SOURCE TEXT
Gadhia said the biggest lesson she’s learned over the past year and a half is “Never give up,” with friends dissuading her from doing so she certainly had her work cut out for her.
“Never let the problems divert you. Just see them as building blocks to help you build something better,” Gadhia added.
Grand Plan
Looking forward, Gadhia has big plans for Snoop.
The fintech has already had offers from big players across Europe, the US and the Middle East—reports swirled in December 2020 that MoneySuperMarket was ‘snooping’ around Snoop.
Before even looking at an exit strategy, Gadhia has plans for international expansion and to grow Snoop’s current offering.
“Our capabilities are growing and our customers are growing with it. We’ve started Snoop but there’s so much more to go,” Gadhia said.
The finance veteran is also keen to peddle the importance of open banking, something that Snoop relies so heavily on.
“The open banking capability is something that we’ve only just scratched the surface as a finance sector yet on the benefits that it can bring to customers. We need to make open banking more famous and then we can move towards open finance,” she added.
Just 15 months on, Gadhia’s fintech has well and truly found its feet, with future funding and even profitability on the horizon.
It’s safe to say that we’ll definitely be snooping on Snoop for the foreseeable.

WORK REQUEST
Use the text about Gadhia and Snoop to answer these questions.
1. What does Gadhia call the biggest lesson she has learned over the past year and a half?
2. Which company was reported in December 2020 to be "snooping" around Snoop?
3. What does Gadhia say needs to become more famous before a move towards open finance?

EXTRACTED ENTRIES
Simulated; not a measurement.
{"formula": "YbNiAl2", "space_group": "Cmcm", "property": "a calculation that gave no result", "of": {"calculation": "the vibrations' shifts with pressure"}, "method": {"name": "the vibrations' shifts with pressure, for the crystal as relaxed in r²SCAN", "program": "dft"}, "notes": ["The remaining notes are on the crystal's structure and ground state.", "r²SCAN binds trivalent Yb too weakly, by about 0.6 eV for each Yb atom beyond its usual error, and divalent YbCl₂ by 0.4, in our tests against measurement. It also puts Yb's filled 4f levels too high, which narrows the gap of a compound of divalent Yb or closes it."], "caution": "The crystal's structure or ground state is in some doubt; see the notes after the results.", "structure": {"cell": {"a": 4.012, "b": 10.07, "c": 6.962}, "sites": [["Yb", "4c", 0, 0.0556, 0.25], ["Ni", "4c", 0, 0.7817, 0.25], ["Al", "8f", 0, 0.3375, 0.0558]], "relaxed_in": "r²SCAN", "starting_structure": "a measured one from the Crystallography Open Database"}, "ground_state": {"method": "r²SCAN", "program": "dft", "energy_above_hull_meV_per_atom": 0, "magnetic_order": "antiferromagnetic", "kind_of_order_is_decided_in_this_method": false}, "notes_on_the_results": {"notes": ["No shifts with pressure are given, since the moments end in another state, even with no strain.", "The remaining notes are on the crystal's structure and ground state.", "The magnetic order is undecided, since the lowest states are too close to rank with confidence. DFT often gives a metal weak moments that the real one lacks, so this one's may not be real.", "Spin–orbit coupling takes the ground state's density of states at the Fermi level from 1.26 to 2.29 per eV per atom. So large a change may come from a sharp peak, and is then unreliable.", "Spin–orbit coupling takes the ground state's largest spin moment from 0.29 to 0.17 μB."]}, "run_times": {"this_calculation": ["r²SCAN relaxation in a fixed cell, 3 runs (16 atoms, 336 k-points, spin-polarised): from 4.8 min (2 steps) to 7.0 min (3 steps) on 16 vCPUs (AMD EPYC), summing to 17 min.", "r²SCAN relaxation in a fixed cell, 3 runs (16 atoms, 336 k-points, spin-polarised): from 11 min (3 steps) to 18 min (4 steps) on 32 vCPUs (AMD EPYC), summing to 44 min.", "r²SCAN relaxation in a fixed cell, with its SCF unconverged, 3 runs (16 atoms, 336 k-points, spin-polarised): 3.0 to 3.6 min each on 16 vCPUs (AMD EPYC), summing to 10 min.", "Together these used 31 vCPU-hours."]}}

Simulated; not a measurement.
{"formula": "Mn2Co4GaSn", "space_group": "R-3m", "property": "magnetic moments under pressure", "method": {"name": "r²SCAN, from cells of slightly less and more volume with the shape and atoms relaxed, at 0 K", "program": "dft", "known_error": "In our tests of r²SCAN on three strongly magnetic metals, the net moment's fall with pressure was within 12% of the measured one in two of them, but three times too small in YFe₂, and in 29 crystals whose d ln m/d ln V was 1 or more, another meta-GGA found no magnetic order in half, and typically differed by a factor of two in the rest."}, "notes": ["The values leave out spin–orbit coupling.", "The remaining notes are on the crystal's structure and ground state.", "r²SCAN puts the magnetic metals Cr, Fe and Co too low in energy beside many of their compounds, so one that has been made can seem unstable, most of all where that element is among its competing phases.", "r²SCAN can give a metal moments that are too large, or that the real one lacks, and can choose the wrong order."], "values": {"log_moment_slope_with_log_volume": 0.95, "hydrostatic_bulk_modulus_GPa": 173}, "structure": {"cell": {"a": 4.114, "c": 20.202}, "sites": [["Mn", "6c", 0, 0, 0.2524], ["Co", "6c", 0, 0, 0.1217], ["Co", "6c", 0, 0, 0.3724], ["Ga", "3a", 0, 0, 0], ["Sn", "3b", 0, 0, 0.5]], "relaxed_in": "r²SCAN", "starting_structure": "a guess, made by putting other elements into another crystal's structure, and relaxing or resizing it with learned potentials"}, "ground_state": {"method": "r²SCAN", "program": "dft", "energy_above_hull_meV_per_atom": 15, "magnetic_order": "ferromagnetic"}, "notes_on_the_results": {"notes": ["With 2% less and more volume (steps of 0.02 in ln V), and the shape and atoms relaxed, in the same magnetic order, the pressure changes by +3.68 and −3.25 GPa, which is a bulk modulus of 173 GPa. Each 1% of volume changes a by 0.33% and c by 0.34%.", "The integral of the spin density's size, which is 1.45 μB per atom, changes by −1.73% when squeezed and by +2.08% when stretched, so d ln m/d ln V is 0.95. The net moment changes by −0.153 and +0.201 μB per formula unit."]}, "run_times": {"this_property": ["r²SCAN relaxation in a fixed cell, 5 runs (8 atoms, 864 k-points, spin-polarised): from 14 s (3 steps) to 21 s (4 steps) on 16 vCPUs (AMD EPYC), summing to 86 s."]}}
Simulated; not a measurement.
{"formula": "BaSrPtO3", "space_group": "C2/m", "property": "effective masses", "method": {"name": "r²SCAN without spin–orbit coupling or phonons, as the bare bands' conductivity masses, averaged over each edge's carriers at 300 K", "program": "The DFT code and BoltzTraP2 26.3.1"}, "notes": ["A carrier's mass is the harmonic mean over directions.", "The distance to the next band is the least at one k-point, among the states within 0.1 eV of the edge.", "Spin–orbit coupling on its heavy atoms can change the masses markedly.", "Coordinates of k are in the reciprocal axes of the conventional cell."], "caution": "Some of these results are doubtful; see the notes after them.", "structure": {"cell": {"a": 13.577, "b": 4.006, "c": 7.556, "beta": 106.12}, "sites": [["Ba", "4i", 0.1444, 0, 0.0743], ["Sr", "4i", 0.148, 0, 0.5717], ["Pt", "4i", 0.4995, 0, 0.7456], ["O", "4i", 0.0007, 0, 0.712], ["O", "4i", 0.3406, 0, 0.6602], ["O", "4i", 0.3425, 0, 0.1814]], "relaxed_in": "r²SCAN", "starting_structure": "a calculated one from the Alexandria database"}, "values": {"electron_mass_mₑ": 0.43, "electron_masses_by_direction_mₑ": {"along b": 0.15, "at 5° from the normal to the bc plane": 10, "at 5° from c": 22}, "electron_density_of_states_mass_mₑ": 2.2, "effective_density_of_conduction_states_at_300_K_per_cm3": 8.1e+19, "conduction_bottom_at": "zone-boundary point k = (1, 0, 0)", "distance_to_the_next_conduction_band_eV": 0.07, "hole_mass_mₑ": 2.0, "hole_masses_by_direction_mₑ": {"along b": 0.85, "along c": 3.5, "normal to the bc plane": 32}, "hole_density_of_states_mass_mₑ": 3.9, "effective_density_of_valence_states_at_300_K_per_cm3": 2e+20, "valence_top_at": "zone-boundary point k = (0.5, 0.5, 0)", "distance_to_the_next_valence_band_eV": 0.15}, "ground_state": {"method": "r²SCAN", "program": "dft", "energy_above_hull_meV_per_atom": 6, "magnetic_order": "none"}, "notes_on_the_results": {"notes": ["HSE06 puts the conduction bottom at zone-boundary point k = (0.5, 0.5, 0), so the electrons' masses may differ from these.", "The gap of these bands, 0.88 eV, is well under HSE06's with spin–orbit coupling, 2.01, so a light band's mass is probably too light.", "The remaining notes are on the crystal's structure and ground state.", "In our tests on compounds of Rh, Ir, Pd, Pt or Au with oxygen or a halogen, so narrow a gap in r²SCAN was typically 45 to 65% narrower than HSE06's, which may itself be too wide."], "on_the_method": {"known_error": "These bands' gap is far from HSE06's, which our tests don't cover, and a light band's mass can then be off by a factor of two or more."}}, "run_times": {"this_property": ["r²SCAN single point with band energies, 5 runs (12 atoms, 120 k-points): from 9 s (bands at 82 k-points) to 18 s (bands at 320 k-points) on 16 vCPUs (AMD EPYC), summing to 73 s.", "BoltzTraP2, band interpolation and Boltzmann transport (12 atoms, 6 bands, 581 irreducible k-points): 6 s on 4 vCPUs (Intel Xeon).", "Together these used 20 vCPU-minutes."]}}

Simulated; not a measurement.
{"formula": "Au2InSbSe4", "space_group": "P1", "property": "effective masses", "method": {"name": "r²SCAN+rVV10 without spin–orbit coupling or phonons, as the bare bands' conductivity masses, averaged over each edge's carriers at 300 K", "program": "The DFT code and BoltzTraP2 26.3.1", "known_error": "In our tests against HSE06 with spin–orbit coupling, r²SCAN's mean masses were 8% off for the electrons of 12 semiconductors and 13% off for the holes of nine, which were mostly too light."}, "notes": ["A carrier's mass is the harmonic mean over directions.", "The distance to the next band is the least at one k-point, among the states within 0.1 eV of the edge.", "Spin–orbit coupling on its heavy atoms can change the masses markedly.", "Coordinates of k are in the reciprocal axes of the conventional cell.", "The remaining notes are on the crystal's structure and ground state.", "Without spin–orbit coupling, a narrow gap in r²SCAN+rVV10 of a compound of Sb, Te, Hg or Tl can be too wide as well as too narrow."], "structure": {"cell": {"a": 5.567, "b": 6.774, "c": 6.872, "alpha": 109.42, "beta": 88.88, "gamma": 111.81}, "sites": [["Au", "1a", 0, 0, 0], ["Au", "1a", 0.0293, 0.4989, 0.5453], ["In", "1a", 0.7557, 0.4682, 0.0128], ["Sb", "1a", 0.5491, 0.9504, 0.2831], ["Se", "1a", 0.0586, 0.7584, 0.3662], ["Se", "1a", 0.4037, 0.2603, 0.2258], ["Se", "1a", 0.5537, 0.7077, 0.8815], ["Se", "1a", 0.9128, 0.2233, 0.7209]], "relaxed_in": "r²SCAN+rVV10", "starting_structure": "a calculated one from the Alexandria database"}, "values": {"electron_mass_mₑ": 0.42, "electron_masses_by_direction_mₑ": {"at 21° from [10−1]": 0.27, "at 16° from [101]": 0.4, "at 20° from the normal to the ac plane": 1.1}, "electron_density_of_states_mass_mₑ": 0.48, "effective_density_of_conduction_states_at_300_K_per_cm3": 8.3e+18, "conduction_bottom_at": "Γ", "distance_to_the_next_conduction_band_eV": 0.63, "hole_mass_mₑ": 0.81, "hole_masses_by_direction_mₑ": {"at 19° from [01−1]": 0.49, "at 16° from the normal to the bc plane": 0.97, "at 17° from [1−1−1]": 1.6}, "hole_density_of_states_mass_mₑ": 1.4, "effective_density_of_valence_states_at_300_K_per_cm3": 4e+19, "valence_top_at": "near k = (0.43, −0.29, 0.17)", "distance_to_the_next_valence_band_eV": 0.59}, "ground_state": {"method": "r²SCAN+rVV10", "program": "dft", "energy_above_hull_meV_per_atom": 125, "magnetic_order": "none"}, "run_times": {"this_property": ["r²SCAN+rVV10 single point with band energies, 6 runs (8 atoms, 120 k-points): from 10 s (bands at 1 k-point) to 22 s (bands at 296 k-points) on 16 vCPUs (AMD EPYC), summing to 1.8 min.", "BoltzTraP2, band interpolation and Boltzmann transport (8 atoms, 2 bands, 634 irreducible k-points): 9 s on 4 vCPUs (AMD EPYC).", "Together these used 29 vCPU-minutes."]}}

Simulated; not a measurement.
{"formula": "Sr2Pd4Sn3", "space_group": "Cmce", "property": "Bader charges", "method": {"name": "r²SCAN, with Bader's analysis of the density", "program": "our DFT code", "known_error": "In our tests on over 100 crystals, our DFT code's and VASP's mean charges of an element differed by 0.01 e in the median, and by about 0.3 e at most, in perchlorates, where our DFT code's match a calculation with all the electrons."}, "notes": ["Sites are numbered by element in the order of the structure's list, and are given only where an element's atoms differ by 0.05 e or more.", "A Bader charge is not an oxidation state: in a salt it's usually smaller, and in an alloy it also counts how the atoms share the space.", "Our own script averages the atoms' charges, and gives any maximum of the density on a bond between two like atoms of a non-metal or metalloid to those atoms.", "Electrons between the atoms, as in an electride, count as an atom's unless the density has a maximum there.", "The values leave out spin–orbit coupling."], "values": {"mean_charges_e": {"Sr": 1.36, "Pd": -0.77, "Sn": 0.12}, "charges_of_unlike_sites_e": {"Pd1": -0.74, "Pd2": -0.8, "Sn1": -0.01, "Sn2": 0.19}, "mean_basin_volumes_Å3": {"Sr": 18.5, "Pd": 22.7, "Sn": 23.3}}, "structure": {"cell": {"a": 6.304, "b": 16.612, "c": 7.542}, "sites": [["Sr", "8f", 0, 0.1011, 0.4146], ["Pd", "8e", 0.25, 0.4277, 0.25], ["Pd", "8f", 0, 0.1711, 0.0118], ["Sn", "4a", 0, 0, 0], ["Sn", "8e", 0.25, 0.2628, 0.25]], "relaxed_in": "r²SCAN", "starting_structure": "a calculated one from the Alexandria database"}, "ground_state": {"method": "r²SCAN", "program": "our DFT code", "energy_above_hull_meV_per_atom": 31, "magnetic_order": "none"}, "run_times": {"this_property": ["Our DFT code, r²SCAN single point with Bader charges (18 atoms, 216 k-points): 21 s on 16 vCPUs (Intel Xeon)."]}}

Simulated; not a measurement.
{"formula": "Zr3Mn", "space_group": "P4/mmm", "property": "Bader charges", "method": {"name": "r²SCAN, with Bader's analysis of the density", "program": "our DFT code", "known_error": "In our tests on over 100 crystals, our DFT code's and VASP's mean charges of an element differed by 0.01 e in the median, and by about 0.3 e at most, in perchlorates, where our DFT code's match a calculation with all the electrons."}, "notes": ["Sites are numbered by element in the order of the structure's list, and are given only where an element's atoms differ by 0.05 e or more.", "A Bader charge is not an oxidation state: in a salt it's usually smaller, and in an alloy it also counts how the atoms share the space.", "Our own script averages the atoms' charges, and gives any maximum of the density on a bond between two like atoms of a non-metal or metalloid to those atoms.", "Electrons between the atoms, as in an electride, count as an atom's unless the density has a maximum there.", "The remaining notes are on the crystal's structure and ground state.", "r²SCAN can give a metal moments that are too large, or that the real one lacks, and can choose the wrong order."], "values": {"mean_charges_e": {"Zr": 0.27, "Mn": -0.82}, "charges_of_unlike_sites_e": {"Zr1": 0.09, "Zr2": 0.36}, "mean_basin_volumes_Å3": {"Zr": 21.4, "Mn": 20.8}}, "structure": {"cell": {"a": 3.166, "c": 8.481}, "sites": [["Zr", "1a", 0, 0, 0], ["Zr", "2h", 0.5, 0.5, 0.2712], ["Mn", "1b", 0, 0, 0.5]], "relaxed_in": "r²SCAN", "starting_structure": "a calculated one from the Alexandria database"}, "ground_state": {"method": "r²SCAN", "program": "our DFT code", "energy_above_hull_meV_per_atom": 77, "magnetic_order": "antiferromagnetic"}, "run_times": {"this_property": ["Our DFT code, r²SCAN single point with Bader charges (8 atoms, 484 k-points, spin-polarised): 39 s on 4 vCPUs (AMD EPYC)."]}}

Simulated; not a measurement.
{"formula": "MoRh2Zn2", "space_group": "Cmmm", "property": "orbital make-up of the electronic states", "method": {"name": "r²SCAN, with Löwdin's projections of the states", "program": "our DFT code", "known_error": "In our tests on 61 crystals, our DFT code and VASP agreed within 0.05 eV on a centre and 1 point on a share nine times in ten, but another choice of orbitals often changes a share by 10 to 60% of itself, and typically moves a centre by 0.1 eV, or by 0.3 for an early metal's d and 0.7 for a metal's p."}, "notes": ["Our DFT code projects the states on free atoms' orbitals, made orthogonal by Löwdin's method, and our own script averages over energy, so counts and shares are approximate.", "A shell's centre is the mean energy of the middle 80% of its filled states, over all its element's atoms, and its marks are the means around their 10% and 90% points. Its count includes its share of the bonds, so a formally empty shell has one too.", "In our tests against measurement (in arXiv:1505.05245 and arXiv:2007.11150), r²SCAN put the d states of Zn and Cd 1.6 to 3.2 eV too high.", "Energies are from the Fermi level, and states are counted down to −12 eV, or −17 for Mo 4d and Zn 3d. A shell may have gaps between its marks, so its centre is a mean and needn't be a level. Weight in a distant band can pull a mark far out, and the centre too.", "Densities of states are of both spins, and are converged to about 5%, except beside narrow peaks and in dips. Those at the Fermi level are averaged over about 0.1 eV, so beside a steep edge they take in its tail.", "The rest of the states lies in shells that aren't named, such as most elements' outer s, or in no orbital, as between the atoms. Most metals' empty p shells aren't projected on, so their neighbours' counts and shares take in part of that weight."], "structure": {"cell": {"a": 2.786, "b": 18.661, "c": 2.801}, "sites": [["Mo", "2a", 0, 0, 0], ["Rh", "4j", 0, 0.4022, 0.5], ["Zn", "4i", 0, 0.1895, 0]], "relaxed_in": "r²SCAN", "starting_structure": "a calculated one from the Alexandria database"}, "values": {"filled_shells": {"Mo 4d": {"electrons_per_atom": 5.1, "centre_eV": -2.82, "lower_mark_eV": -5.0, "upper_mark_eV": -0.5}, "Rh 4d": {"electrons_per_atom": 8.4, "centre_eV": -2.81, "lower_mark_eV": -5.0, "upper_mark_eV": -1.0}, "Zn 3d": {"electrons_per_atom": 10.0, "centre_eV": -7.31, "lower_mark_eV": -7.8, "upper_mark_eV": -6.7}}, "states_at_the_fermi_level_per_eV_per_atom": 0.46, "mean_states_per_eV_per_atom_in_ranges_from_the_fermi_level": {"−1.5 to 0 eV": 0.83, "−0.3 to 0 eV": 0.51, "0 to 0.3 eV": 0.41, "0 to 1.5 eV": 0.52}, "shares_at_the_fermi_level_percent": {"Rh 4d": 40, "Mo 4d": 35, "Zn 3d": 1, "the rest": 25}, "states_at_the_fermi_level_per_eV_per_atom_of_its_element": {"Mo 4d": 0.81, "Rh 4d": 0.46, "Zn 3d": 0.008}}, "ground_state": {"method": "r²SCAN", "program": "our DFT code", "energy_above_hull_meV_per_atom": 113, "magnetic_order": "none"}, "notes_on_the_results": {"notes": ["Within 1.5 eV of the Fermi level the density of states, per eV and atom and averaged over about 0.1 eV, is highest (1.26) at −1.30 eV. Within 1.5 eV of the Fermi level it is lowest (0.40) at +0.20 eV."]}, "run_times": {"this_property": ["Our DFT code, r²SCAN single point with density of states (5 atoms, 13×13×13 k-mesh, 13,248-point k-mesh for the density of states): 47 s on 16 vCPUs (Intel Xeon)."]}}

WRITTEN RESPONSE
1. "Never give up."
2. MoneySuperMarket.
3. Open banking.